* **DOCUMENT EXCERPT**:

Doug Polk Explains Why He Folded Flopped Straight to Phil Hellmuth on ‘High Stakes Poker’

Doug Polk made a crazy but accurate fold against Phil Hellmuth in a recent High Stakes Poker episode; perhaps the greatest fold in the show’s history. He explained how he ended up making the difficult but correct play in a Poker Kings video on YouTube.

doug polk phil hellmuth

Doug Polk proved once again why he’s one of the best ever on his brief High Stakes Poker stint. (Image: Poker Central)

The reboot season of High Stakes Poker concluded last Wednesday with another exciting episode. Throughout the season, fans of the iconic poker cash game show were treated to numerous monster pots, big bluffs, and great plays. Tom Dwan was the star of the show throughout much of the season just like he was back in the day when the show aired on the Game Show Network.

But Polk made arguably the best play of the season, and perhaps in the show’s eight-season history, in a hand he didn’t even win. In the hand in question (PokerGO video below), both Hellmuth and Polk flopped a straight on a J-9-8 flop with two spades. Polk had the 10-7 for a straight, but was coolered by Hellmuth’s Q-10.

James Bord, holding pocket deuces, made an odd lead for $2,000 on that flop. Polk then raised to $7,000 before Hellmuth shoved all-in for $97,000. Bord, of course, had an easy decision to fold, but Polk’s wasn’t so simple. Only one hand beat his straight, and Hellmuth’s massive raise was rather strange. After tanking for a few minutes, he came to the conclusion the only hand his opponent could have in that spot was the Q-10, so he made what High Stakes Poker commentator AJ Benza referred to as “the best fold” in show history.

“Doug Polk is one of the few people on the planet that would have folded there,” Gabe Kaplan said.

Why Polk folded

Folding a straight on a non-paired, non-monotone flop isn’t easy, even for the best players in the world. In that spot, most players snap-call and then just accept the fact they’re about to lose a cooler. But not the Upswing Poker founder. Polk explained his decision in a recent video on the Poker Kings YouTube channel.

* **PARTS OF THE EXERCISE**:
[a] Who did Doug Polk face when he folded his flopped straight, and which two cards did that opponent hold, according to the poker article?
[b] Check these statements against the poker article and reply yes or no to each, quoting the words that decide it: (i) Bord's lead on the flop was for $7,000. (ii) The reboot season ended with an episode shown last Wednesday. (iii) Polk made his fold right away.
[c] List every dollar amount mentioned in the poker article, along with the player who put it in and the action it went with.

* **DATA EXCERPTS**:
formula & functional & remark & hole barrier from the first layer into the second layer [eV] \\
\hline
In$_x$Ga$_{1-x}$As (x = 0.8125)/In$_x$Al$_{1-x}$As (x = 0.8125) heterostructure, coherently strained to (110)-oriented In$_{0.3125}$Al$_{0.25}$Ga$_{0.4375}$As & ML-HSE06 + spin-orbit coupling & this method failed a lab check & 0.10 \\
InAs$_{1-x}$Sb$_x$ (x = 0.0625)/In$_x$Al$_{1-x}$Sb (x = 0.25) heterostructure, coherently strained to (001)-oriented In$_{0.25}$Al$_{0.75}$Sb & ML-HSE06 + spin-orbit coupling & this method failed a lab check & -0.09 \\
GaAs$_{1-x}$P$_x$ (x = 0.375)/In$_{0.75}$Al$_{0.125}$Ga$_{0.125}$As$_{0.0625}$P$_{0.9375}$ heterostructure, coherently strained to (001)-oriented In$_{0.1875}$Al$_{0.8125}$As$_{0.8125}$Sb$_{0.1875}$ & ML-HSE06 + spin-orbit coupling & this method failed a lab check & 0.49 \\
In$_{0.1875}$Ga$_{0.8125}$As$_{0.6875}$Sb$_{0.3125}$/GaAs$_{1-x}$Sb$_x$ (x = 0.625) heterostructure, coherently strained to (001)-oriented InAs$_{0.875}$P$_{0.125}$ & ML-HSE06 + spin-orbit coupling & this method failed a lab check & -0.09 \\
GaAs$_{1-x}$Sb$_x$ (x = 0.1875)/Al$_{0.75}$Ga$_{0.25}$As$_{0.5}$Sb$_{0.5}$ heterostructure, coherently strained to (001)-oriented AlAs$_{0.75}$Sb$_{0.25}$ & ML-HSE06 + spin-orbit coupling & this method failed a lab check & 0.09 \\
CdS$_{1-x}$Se$_x$ (x = 0.875)/ZnSe$_{1-x}$Te$_x$ (x = 0.625) heterostructure, coherently strained to (001)-oriented InP & ML-HSE06 + spin-orbit coupling & this method failed a lab check & -0.62 \\
GaAs$_{1-x}$Sb$_x$ (x = 0.4375)/In$_{0.5}$Al$_{0.5}$As$_{0.0625}$P$_{0.9375}$ heterostructure, coherently strained to (001)-oriented InP & ML-HSE06 + spin-orbit coupling & this method failed a lab check & 0.89 \\
AlAs$_{1-x}$Sb$_x$ (x = 0.625)/In$_{0.125}$Al$_{0.4375}$Ga$_{0.4375}$Sb heterostructure, coherently strained to (001)-oriented AlSb & ML-HSE06 + spin-orbit coupling & this method failed a lab check & -0.34 \\
Al$_{0.0625}$Ga$_{0.9375}$P$_{0.6875}$Sb$_{0.3125}$/ZnSe$_{1-x}$Te$_x$ (x = 0.5) heterostructure, coherently strained to (001)-oriented GaAs & ML-HSE06 + spin-orbit coupling & this method failed a lab check & 0.36 \\
In0.4375Ga0.5625As0.6875P0.3125/Al0.0625Ga0.9375As on Al0.125Ga0.875P(001) & ML-HSE06 + spin-orbit coupling & this method failed a lab check & 0.03 \\
GaAs0.3125P0.6875/In0.1875Al0.75Ga0.0625As on GaAs(001) & ML-HSE06 + spin-orbit coupling & this method failed a lab check & 0.16 \\
Al$_x$Ga$_{1-x}$As (x = 0.25)/In$_{0.5}$Ga$_{0.5}$As$_{0.25}$P$_{0.75}$ heterostructure, coherently strained to (001)-oriented GaAs & ML-HSE06 + spin-orbit coupling & this method failed a lab check & 0.14 \\
In0.125Ga0.875As0.25Sb0.75/In0.5625Al0.4375As0.1875Sb0.8125 on In0.3125Al0.6875Sb(110) & ML-HSE06 + spin-orbit coupling & this method failed a lab check & 0.27 \\
InP/Cd0.1875Mg0.8125S0.4375Se0.5625 on InP(001) & ML-HSE06 + spin-orbit coupling & this method failed a lab check & 1.26 \\
GaAs$_{1-x}$Sb$_x$ (x = 0.5)/GaSb heterostructure, coherently strained to (001)-oriented In$_{0.3125}$Al$_{0.6875}$As$_{0.4375}$Sb$_{0.5625}$ & ML-HSE06 + spin-orbit coupling & this method failed a lab check & -0.15 \\
In0.75Ga0.25As/In0.5Al0.25Ga0.25As on InP(001) & ML-HSE06 + spin-orbit coupling & this method failed a lab check & 0.20 \\
AlAs$_{1-x}$Sb$_x$ (x = 0.4375)/In$_{0.8125}$Al$_{0.1875}$As$_{0.6875}$Sb$_{0.3125}$ heterostructure, coherently strained to (001)-oriented InAs & ML-HSE06 + spin-orbit coupling & this method failed a lab check & -0.22 \\
In$_x$Ga$_{1-x}$P (x = 0.6875)/In$_x$Ga$_{1-x}$P (x = 0.875) heterostructure, coherently strained to (001)-oriented InP & ML-HSE06 + spin-orbit coupling & this method failed a lab check & 0.08 \\
In$_x$Ga$_{1-x}$As (x = 0.3125)/AlP heterostructure, coherently strained to (001)-oriented InAs & ML-HSE06 + spin-orbit coupling & this method failed a lab check & 0.60 \\
Al$_x$Ga$_{1-x}$As (x = 0.375)/In$_{0.25}$Ga$_{0.75}$As$_{0.125}$P$_{0.875}$ heterostructure, coherently strained to (001)-oriented ZnSe & ML-HSE06 + spin-orbit coupling & this method failed a lab check & 0.14 \\
Al0.3125Ga0.6875As/In0.1875Al0.8125As0.25P0.625Sb0.125 on GaAs(001) & ML-HSE06 + spin-orbit coupling & this method failed a lab check & 0.25 \\
InAs$_{1-x}$P$_x$ (x = 0.75)/Al$_{0.75}$Ga$_{0.25}$As$_{0.3125}$Sb$_{0.6875}$ heterostructure, coherently strained to (001)-oriented InP & ML-HSE06 + spin-orbit coupling & this method failed a lab check & -0.58 \\
Mg$_{0.0625}$Cd$_{0.0625}$Zn$_{0.875}$O/Al$_x$Ga$_{1-x}$N (x = 0.8125) heterostructure, coherently strained to (0001)-oriented GaN & ML-HSE06 + spin-orbit coupling & this method failed a lab check & 0.56 \\
In$_x$Ga$_{1-x}$As (x = 0.6875)/GaSb$_{1-x}$P$_x$ (x = 0.3125) heterostructure, coherently strained to (001)-oriented GaAs & ML-HSE06 + spin-orbit coupling & this method failed a lab check & -0.43 \\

# Learned estimates of DFT results for real and hypothetical materials (not first-principles results)

ML-r2SCAN+rVV10 run on glassy Y₁₁.₅La₁₀Al₈.₈Zr₈.₁O₆₁.₆ (remark: a learned potential made the glass) finished: formation energy = -3.7 eV/atom
ML-DFT-r2SCAN run on FeNi12In3 [P4/mmm] finished: plasma frequency = 3.9 eV
ML-DFT-r2SCAN run on zinc blende AgBr finished: formation energy = -0.4 eV per atom
ML-DFT-r2SCAN run on HgCu2SiSeS3 [Cm], evaluated at temperature T = 300 K finished: isotopically pure lattice thermal conductivity = 1.3 W/(m K)
ML-r2SCAN on a learned potential's paths run on Pb2W [I4/mmm], Vac_Pb migration, path: the easiest finished: migration barrier = 0.5 eV
ML-DFT-r2SCAN run on Ba4Au3S [Pm], (102) surface finished: work function = 2.3 eV
ML-DFT-r2SCAN run on crystalline Hf3Os electrode on ZrO2 (remark: a learned potential made the glass; this method failed a lab check) finished: effective work function = 3.6 eV
ML-DFT-r2SCAN run on GaOsSb6 [C2/m] finished: bulk modulus = 74 GPa
ML-DFT-r2SCAN run on Ba3Al on amorphous SiO2 (remark: a learned potential made the glass; this method failed a lab check) finished: effective work function = 2.8 eV
ML-DFT-r2SCAN run on amorphous SiO2/HfO2 with a mixed-oxide dipole layer (50% Ac, 50% Be) (remark: a learned potential made the glass; this method failed a lab check; the HfO2 is largely crystalline) finished: threshold shift = -0.35 V
ML-DFT-r2SCAN run on OsRuP2 [P4/mmm] finished: formation energy = -0.4 eV per atom
ML-HSE06, on the structure from r2SCAN+U run on Mn2VO3(PO4) [Cm] finished: electronic permittivity = 3.8
ML-DFT-r2SCAN run on ZnCO3 [Pnma] finished: mean linear thermal expansion at 300 K = 13 ppm/K
ML-DFT-r2SCAN run on Sn3Be3As4P2O24 [P2_1] finished: electron effective mass = 0.5 electron masses
ML-r2SCAN+rVV10 run on Rh2SbTe3 [P-3m1] finished: formation energy = -0.4 eV per atom
ML-r2SCAN+rVV10 with HSE06 band edges run on TbTe (100) [Fm-3m]/Sr2ZnN2 (001) [I4/mmm] Schottky contact (remark: this method failed a lab check; 4f levels left out) finished: electron barrier = 0.3 eV
ML-r2SCAN on a learned potential's paths run on SnNi3 [P63/mmc], Ni migration by the interstitial mechanism, path: the easiest finished: migration barrier = 0.5 eV
ML-r2SCAN+rVV10 run on a-Ge-Te-S-Sb (32 at.% Te, 20 at.% S and 8 at.% Sb, balance Ge) (remark: a learned potential made the glass) finished: formation energy = 0.0 eV/atom
ML-DD-RSH-CAM run on Rb3LiPb4 [Cmcm], Li vacancy (remark: further charges may be stable) finished: transition level above valence band (0/-1) = 0.0 eV
ML-r2SCAN+rVV10 run on Sn30Re2Eu2NaTe35 [P4mm] finished: shear modulus = 23 GPa
ML-DFT-r2SCAN run on SnYLa2N [P4/mmm] finished: phonon-limited resistivity at 300 K = 45 μΩ cm
ML-r2SCAN+rVV10 run on Cu(OH)Cl [P21/c] finished: estimated band gap = 1.1 eV
ML-DFT-r2SCAN run on TaTiAmO6(11-20) surface [P-31m] finished: surface energy = 1.0 J/m²
ML-DFT-PBEsol run on RuLaAs2 [P6_222] finished: phonon-limited resistivity at 300 K = 102 μΩ cm
ML-r2SCAN+rVV10 with HSE06 band edges run on LaYO3 (100) [Pnma] on a TcP3 (100) [Pnma] substrate finished: valence offset (film less substrate) = -2.8 eV
ML-r2SCAN+rVV10 run on Au (001)/fluorite-type CaF2 (110) (remark: this method failed a lab check) finished: work of separation = 0.5 J/m²
ML-r2SCAN+rVV10 with HSE06 band edges run on orthorhombic inverse perovskite Sr3SiO, strontium-site lithium, defect formation energy minimized over growth conditions (remark: further charges may be stable) finished: formation energy with Fermi level in mid gap = 0.7 eV
ML-DFT-r2SCAN run on AuPd6Te [Fm-3m] finished: estimated band gap = 0.0 eV
ML-r2SCAN on a learned potential's paths run on Lu4CuO7 [C2/c], copper diffusing interstitially, ion charge: 2, path: the easiest finished: migration barrier = 0.7 eV
ML-DFT-r2SCAN run on CaMgNi2Ge2 [Cc] finished: estimated band gap = 0.0 eV
ML-DFT-r2SCAN run on V3Bi electrode on Al2O3 (remark: a learned potential made the glass; this method failed a lab check) finished: effective work function = 4.2 eV
an ML model of a dielectric-dependent hybrid + SOC run on PbTiO3/YSc0.5In0.5O3 on LSAT(001) (remark: this method failed a lab check) finished: electron barrier from the first layer into the second = 3.1 eV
Machine-learning estimates for real and hypothetical materials (not calculations)

Calculations on the orthorhombic Zn2VN3 (010) surface in Imm2, orthorhombic (from the bulk band edges) with ML-DFT (r2SCAN) yield an ionization potential (IP) of 5.46 eV. Calculations on the orthorhombic Al5BN6 (010) surface in Cmc2_1, orthorhombic (from the bulk band edges) with ML-hybrid DFT (HSE06) yield an ionization potential (IP) of 6.59 eV. Calculations on the triclinic C12H36AgBiI12N4 (1-11) surface in P-1, triclinic (from the bulk band edges) with ML-hybrid DFT (HSE06) yield an ionization potential (IP) of 6.01 eV. Calculations on the orthorhombic CaCo2O3 (100) surface in Pmmn, orthorhombic (from the bulk band edges) with ML-DFT (r2SCAN) yield an ionization potential (IP) of 3.98 eV. With ML-hybrid DFT (HSE06), we obtain for the rhombohedral TlLuS2 (10-14) surface in R-3m, rhombohedral (from the bulk band edges) an ionization potential (IP) of 4.55 eV. Calculations on the orthorhombic BaLaZnAmO5 (001) surface in Fmmm, orthorhombic (from the bulk band edges) with ML-hybrid DFT (HSE06) yield an ionization potential (IP) of 3.97 eV. With ML-hybrid DFT (HSE06), we obtain for the tetragonal Na10O3Br4 (100) surface in I4/mmm, tetragonal (from the bulk band edges) an ionization potential (IP) of 4.67 eV. With ML-hybrid DFT (HSE06), we obtain for the rhombohedral Nd(HCO2)3 (01-11) surface in R3m, rhombohedral (from the bulk band edges) (remark: 4f levels left out) an ionization potential (IP) of 7.52 eV. With ML-hybrid DFT (HSE06), we obtain for the orthorhombic RaSrAl4O8 (010) surface in Imm2, orthorhombic (from the bulk band edges) an ionization potential (IP) of 7.40 eV. Calculations on the tetragonal Ga2GeTe4 (103) surface in I-4, tetragonal (from the bulk band edges) with ML-DFT (r2SCAN) yield an ionization potential (IP) of 4.87 eV. With ML-hybrid DFT (HSE06), we obtain for the monoclinic S12H12Cl4Cu2N6 (11-1) surface in C2/c, monoclinic (from the bulk band edges) an ionization potential (IP) of 6.43 eV. Calculations on the trigonal LaAl(PO4)2 (01-12) surface in P-3m1, trigonal (from the bulk band edges) with ML-DFT (r2SCAN) yield an ionization potential (IP) of 7.99 eV. Calculations on the (11-2) surface of NiGa2O4 in Cm (from the bulk band edges) with ML-r²SCAN+U yield an ionization potential (IP) of 6.23 eV. Calculations on the monoclinic Mg2TaN3 (110) surface in C2/c, monoclinic (from the bulk band edges) with ML-DFT (r2SCAN) yield an ionization potential (IP) of 4.13 eV. Calculations on the monoclinic Ag3Cr3TiS8 (021) surface in Cm, monoclinic (from the bulk band edges) with ML-hybrid DFT (HSE06) yield an ionization potential (IP) of 6.13 eV. Calculations on the monoclinic Sn2In2O7 (11-1) surface in C2/m, monoclinic (from the bulk band edges) with ML-DFT (r2SCAN) yield an ionization potential (IP) of 7.73 eV. Calculations on the (10-10) surface of BaFe4O7 in P63/m (from the bulk band edges) with ML-hybrid DFT (HSE06) yield an ionization potential (IP) of 6.12 eV. With ML-hybrid DFT (HSE06), we obtain for the monoclinic CdSiTe3 (401) surface in C2/m, monoclinic (from the bulk band edges) an ionization potential (IP) of 5.51 eV. Calculations on the tetragonal Li4Ru2OBr10 (001) surface in I4/mmm, tetragonal (from the bulk band edges) with ML-r²SCAN+rVV10 yield an ionization potential (IP) of 6.31 eV. With ML-r²SCAN+rVV10, we obtain for the monoclinic Ba2TeIn2P4 (001) surface in C2/m, monoclinic (from the bulk band edges) an ionization potential (IP) of 3.80 eV. With ML-hybrid DFT (HSE06), we obtain for the monoclinic YV3O9 (11-2) surface in C2/c, monoclinic (from the bulk band edges) an ionization potential (IP) of 9.37 eV. Calculations on the monoclinic KZnVO4 (010) surface in P2_1/c, monoclinic (from the bulk band edges) with ML-DFT (r2SCAN) yield an ionization potential (IP) of 7.06 eV. With ML-hybrid DFT (HSE06), we obtain for the orthorhombic CeBiTe3 (001) surface in Pnma, orthorhombic (from the bulk band edges) an ionization potential (IP) of 5.32 eV. With ML-DFT (r2SCAN), we obtain for the hexagonal Ac3CuSnS7 (11-21) surface in P6_3, hexagonal (from the bulk band edges) an ionization potential (IP) of 5.33 eV. Calculations on the rhombohedral Zn2NiTeO6 (10-14) surface in R-3m, rhombohedral (from the bulk band edges) with ML-r²SCAN+U yield an ionization potential (IP) of 7.00 eV. With ML-r²SCAN+rVV10, we obtain for the trigonal BaRaMg4As4 (01-18) surface in P-3m1, trigonal (from the bulk band edges) an ionization potential (IP) of 3.83 eV. Calculations on the orthorhombic Cd(OH)Cl (021) surface in Pnma, orthorhombic (from the bulk band edges) with ML-hybrid DFT (HSE06) yield an ionization potential (IP) of 8.21 eV. Calculations on the (001) surface of Y2Mn(SO4)2(TeO3)2 in P-1 (from the bulk band edges) with ML-r²SCAN+U yield an ionization potential (IP) of 6.26 eV. Calculations on the orthorhombic Nb2CTe10 (001) surface in P2_12_12, orthorhombic (from the bulk band edges) with ML-r²SCAN+rVV10 yield an ionization potential (IP) of 4.77 eV. With ML-DFT (r2SCAN), we obtain for the monoclinic CaNb2O6 (010) surface in P2_1/c, monoclinic (from the bulk band edges) an ionization potential (IP) of 7.27 eV. With ML-DFT (r2SCAN), we obtain for the orthorhombic Nd2Lu2TiSiO10 (210) surface in Pnma, orthorhombic (from the bulk band edges) (remark: 4f levels left out) an ionization potential (IP) of 6.55 eV. With ML-DFT (r2SCAN), we obtain for the monoclinic CaAlGeN3 (100) surface in P2_1, monoclinic (from the bulk band edges) an ionization potential (IP) of 4.20 eV.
Zr2Si–diamond(110) interface
functional: ML-r2SCAN with HSE06 band edges
remark: this method failed a lab check
Ec − EF at the interface: 4.3 eV

HfSi2–ZnO(0001) interface
functional: ML-r2SCAN with HSE06 band edges
remark: this method failed a lab check
Ec − EF at the interface: -0.9 eV

ScRh–6H-SiC(000-1) interface
functional: ML-r2SCAN with HSE06 band edges
remark: this method failed a lab check
Ec − EF at the interface: 1.6 eV

Ni3B–ZnSe(110) interface
functional: ML-r2SCAN with HSE06 band edges
remark: this method failed a lab check
Ec − EF at the interface: 0.9 eV

Hf4CuSi4–AlN(000-1) interface
functional: ML-r2SCAN with HSE06 band edges
remark: this method failed a lab check
Ec − EF at the interface: 2.3 eV

TiTe on AlGaAs2(001)
functional: ML-r2SCAN with HSE06 band edges
remark: this method failed a lab check
Ec − EF at the interface: 0.9 eV

Zn–O-terminated diamond(110) interface
functional: ML-r2SCAN with HSE06 band edges
remark: this method failed a lab check
Ec − EF at the interface: 3.7 eV

AuSn–AlGaN2(0001) interface
functional: ML-r2SCAN with HSE06 band edges
remark: this method failed a lab check
Ec − EF at the interface: 1.7 eV

NiAl on SiGe(110)
functional: ML-r2SCAN with HSE06 band edges
remark: this method failed a lab check
Ec − EF at the interface: 0.6 eV

ScGa–ZnO(000-1) interface
functional: ML-r2SCAN with HSE06 band edges
remark: this method failed a lab check
Ec − EF at the interface: -0.2 eV

PtSn2–AlP(110) interface
functional: ML-r2SCAN with HSE06 band edges
remark: this method failed a lab check
Ec − EF at the interface: 0.9 eV

MgLa–BP(110) interface
functional: ML-r2SCAN with HSE06 band edges
remark: this method failed a lab check
Ec − EF at the interface: 1.4 eV

Ti5Si3–GaN(000-1) interface
functional: ML-r2SCAN with HSE06 band edges
remark: this method failed a lab check
Ec − EF at the interface: 0.8 eV

MgGa2–AlGaAs2(110) interface
functional: ML-r2SCAN with HSE06 band edges
remark: this method failed a lab check
Ec − EF at the interface: 0.9 eV

V3Pt–InAlAs2(110) interface
functional: ML-r2SCAN with HSE06 band edges
remark: this method failed a lab check
Ec − EF at the interface: 0.5 eV

RhO2–In2AsP(001) interface
functional: ML-r2SCAN with HSE06 band edges
remark: this method failed a lab check
Ec − EF at the interface: 0.2 eV

Ta2Si–β-Ga2O3(100) interface
functional: ML-r2SCAN with HSE06 band edges
remark: this method failed a lab check
Ec − EF at the interface: 0.3 eV

Nb6C5–ZnTe(110) interface
functional: ML-r2SCAN with HSE06 band edges
remark: this method failed a lab check
Ec − EF at the interface: 1.0 eV

Ag3Sn–Si(111) interface
functional: ML-r2SCAN with HSE06 band edges
remark: this method failed a lab check
Ec − EF at the interface: 0.7 eV

ScSi–β-Ga2O3(001) interface
functional: ML-r2SCAN with HSE06 band edges
remark: this method failed a lab check
Ec − EF at the interface: -0.1 eV

Ca5Si3–AlGaAs2(110) interface
functional: ML-r2SCAN with HSE06 band edges
remark: this method failed a lab check
Ec − EF at the interface: 0.9 eV

CoSi–6H-SiC(000-1) interface
functional: ML-r2SCAN with HSE06 band edges
remark: this method failed a lab check
Ec − EF at the interface: 1.1 eV

LaPd5–In2AsP(001) interface
functional: ML-r2SCAN with HSE06 band edges
remark: this method failed a lab check
Ec − EF at the interface: -0.1 eV

Zr5Si3–BP(110) interface
functional: ML-r2SCAN with HSE06 band edges
remark: this method failed a lab check
Ec − EF at the interface: 1.2 eV

Fe3Ge on Si(001)
functional: ML-r2SCAN with HSE06 band edges
remark: this method failed a lab check
Ec − EF at the interface: 0.5 eV

LaH2–AlGaSb2(001) interface
functional: ML-r2SCAN with HSE06 band edges
remark: this method failed a lab check
Ec − EF at the interface: 0.1 eV

CaBi2–H-terminated diamond(001) interface
functional: ML-r2SCAN with HSE06 band edges
remark: this method failed a lab check
Ec − EF at the interface: 4.2 eV

ZrOs2–4H-SiC(0001) interface
functional: ML-r2SCAN with HSE06 band edges
remark: this method failed a lab check
Ec − EF at the interface: 1.0 eV

PtPb4–GaAs(110) interface
functional: ML-r2SCAN with HSE06 band edges
remark: this method failed a lab check
Ec − EF at the interface: 0.8 eV

Mn5Ge3–c-BN(110) interface
functional: ML-r2SCAN with HSE06 band edges
remark: this method failed a lab check
Ec − EF at the interface: 2.8 eV

La3Sn7–In2AsP(110) interface
functional: ML-r2SCAN with HSE06 band edges
remark: this method failed a lab check
Ec − EF at the interface: -0.2 eV

Nb3Pt on GaN(000-1)
functional: ML-r2SCAN with HSE06 band edges
remark: this method failed a lab check
Ec − EF at the interface: 0.9 eV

* **ANSWERS BY ITEM NUMBER**:
[a] Phil Hellmuth, who held Q-10.

[b]
(i) No: "made an odd lead for $2,000 on that flop".
(ii) Yes: "The reboot season of High Stakes Poker concluded last Wednesday with another exciting episode."
(iii) No: "After tanking for a few minutes".

[c]
- $2,000: James Bord, lead
- $7,000: Doug Polk, raise
- $97,000: Phil Hellmuth, all-in shove